Let me tell you about last Friday…when I REALLY didn’t feel like it.
I woke up after not sleeping all that well and feeling a little disappointed that I hadn’t been able to start my morning project that week. (I really want to play with the idea that the first hour of your day shapes the rest of it.) I had a 4 appointments, the first one being at 9 AM…luckily with a close friend. As I was getting ready I was already not feeling like doing any of it. The past week had been very full – with many wonderful things – but full nonetheless. Part of my morning is feeding the kitty girls and scooping litter; so I went into the basement to do the scooping and found 1 of the cats (Aury the Tortie, for those of you who follow me on Instagram) in the ceiling joists!
Enter a controlled freak out. I went back upstairs and shook the treats until she ran up…only to run right back down after scarfing up the treats. I went back downstairs and grabbed her before she made it into the ceiling and carried her back upstairs. I’m sure you can guess what she did next.
Finally, I called the friend I was meeting at 9 and explained I was running a little late.
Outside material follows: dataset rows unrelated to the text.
compound	space group	system	theory	remark	result	expt.
MoB3	R-3m	+0.8% biaxial strain in the (0001) plane	r2SCAN meta-GGA	-	lattice parameter a 5.248 Å; c 9.297 Å; calculated density 5.769 g/cm3; mean NN distance 1.883 Å; minimum distance from B to its nearest neighbors 1.733 Å; maximum distance from B to its first-shell neighbors 1.757 Å	-
monoclinic Cs2PbTe4Zn2	C2/m	-	MACE-MPA-0+D3(BJ) (machine-learned potential)	-	bulk modulus 21 GPa	-
NbAg4	I4/m	-2% biaxial strain in the (001) plane	PET-OMAD-S (machine-learned potential)	without LO-TO splitting	highest-frequency Γ mode without LO–TO splitting 192 1/cm	-
tetragonal CaP2Rh2	I4/mmm	-	DFT (PBEsol)	-	calculated density 6.682 g/cm3; mean NN distance 2.450 Å; lattice parameter a 3.981 Å; c 9.653 Å; ⟨dNN⟩ (Ca site, 20-fold coordination) 3.232 Å	a = 4.018, c = 9.655 Å (ThCr2Si2-type collapsed tetragonal, single crystal, X-ray diffraction)
monoclinic HfNb	P21/m	-	DFT (PBEsol)	-	minimum optical phonon frequency ω_min at the Γ point (imaginary modes negative) 68.87 1/cm	-
trigonal F6LiNaSn	P312	-	G0W0+BSE	-	binding energy of the lowest Q = 0 exciton 2.685 eV; lowest dipole-allowed exciton energy 7.571 eV; refractive index n at 589 nm with electron-hole interaction 1.429	-
hexagonal InKO2	P63/mmc	(11-20) biaxial strain, ε∥ = +2%, ε⊥ = 0	DFT (PBEsol)	-	minimum optical phonon frequency ω_min at the Γ point (imaginary modes negative) 46.36 1/cm; ⟨ε∞⟩ 4.001; long-wavelength index of refraction (isotropic average) 2.000	-
Si7Ge	P-43m	-	DFT (PBEsol)	-	lattice thermal conductivity at 300 K, averaged over x, y and z 54.83 W/m-K; direction-averaged lattice contribution to the thermal conductivity at 300 K with every element isotopically pure 60.21 W/m-K	-
WAu5	R32	-	r2SCAN meta-GGA	-	E_form 0.41 eV per atom	-
hexagonal AgCa2P2Pd	P-6m2	-	DFT (PBEsol)	-	Hill-averaged Poisson ratio 0.303; isotropic aggregate VP 5.043 km s⁻¹; isotropic aggregate VS 2.682 km s⁻¹; θD from elastic constants 329.6 K	-
orthorhombic C3Mg2	Pnnm	ε_biax = -1.2% in the (001) plane	DSH	-	calculated band-gap energy 3.12 eV	-
tetragonal CuMoNb	P4/nmm	-	HSE06 hybrid DFT	-	density of states within about 0.2 eV of the Fermi energy 0.535 states/eV per atom	-
tetragonal As4B3Sb	P-4m2	-	DFT (PBEsol)	-	E_form 0.14 eV per atom	-
orthorhombic Co2PbSn3	Fmm2	-	PET-OMat-S (machine-learned potential)	doubtful: the cell and its end members may not have kept one structure	mixing energy relative to CoSn2 and CoPb2 in the I4/mcm structure 23.71 meV per atom	-
tetragonal BeGeOs	I4mm	-	DFT (PBEsol)	-	mean atomic volume 12.0 A^3/atom	-
rhombohedral ordered GaP0.8Sb0.2	R3m	1.5 GPa	HISS+SOC	-	calculated minimum vertical band gap 0.743 eV	-
tetragonal AuNi2	I4/mmm	-	r2SCAN meta-GGA	-	density of states within about 0.2 eV of the Fermi energy 0.868 states/eV per atom; avg. Fermi velocity vF 3.556 10⁵ m/s; spin polarization near EF -65.04 %; largest on-site spin moment 0.750 μ_B	-
CsK3Pb4O6	R3	-	DFT (PBEsol)	-	mean atomic volume 22.7 A^3/atom	-
orthorhombic ordered Ga0.5Al0.5BSb2	Pmm2	ε_biax = +3% in the (001) plane	AM05	-	mean atomic volume 24.0 A^3/atom	-
BaGa2PbO6	R-3	-	HISS	-	minimum optical phonon frequency ω_min at the Γ point (imaginary modes negative) 72.74 1/cm	-
tetragonal AlF5K2	P4/mmm	-	DFT (PBEsol)	without LO-TO splitting	highest-frequency Γ mode without LO–TO splitting 623 1/cm	-
monoclinic ordered Al0.25In0.75P	Cm	-	DFT (PBEsol)	-	mean atomic volume 24.0 A^3/atom	-
trigonal SSeTe4Zr3	P3m1	ε_biax = +2% in the (0001) plane	DFT-LDA	-	calculated band-gap energy 0.00 eV	-
cubic Ag2InTa	F-43m	-	DFT (PBEsol)	-	density of states within about 0.2 eV of the Fermi energy 0.650 states/eV per atom; avg. Fermi velocity vF 3.036 10⁵ m/s; G_Hill 30.85 GPa; polycrystalline Young's modulus (Hill) 85.92 GPa; elastic stiffness coefficient c11 148.0 GPa; elastic stiffness coefficient c12 126.1 GPa	-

I contemplated all kinds of possible solutions before I realized that she’s probably been doing this for months and this is just the first time I’d happened to catch her in the act.
So, while the controlled freakout subsided, none of these kitty shenanigans helped my case of not feeling like it.
I went about my day anyway. I took care of my 9 AM appointment, but because of how I was feeling I didn’t love the way I ended that encounter with my friend. It was weighing on me and that was definitely not helping things. So, I decided to simply own it. I texted her and apologized. I know how my tone can sound on the days when I’m not feeling like it and didn’t want her to think it was directed at her.
What followed was exactly what I needed – connection. The simple act of being vulnerable enough to own it when my communication wasn’t the kindest, and my tone was off, opened the door for a moment of connection that changed my feeling for the rest of the day. It allowed me to enjoy a lovely lunch, to get some work done and get my schedule aligned for next week so that I can start my morning project.
Now, as I reflect on that day, I can actually be grateful for the rough spot – the way we ended our encounter. If things had gone smoothly, I don’t know that I would have sought out connection. I didn’t realize it was the thing that would help me feel more like myself and more engaged in my day.
Now I know, and I’ll be making use of that knowledge. I hope it helps you, too.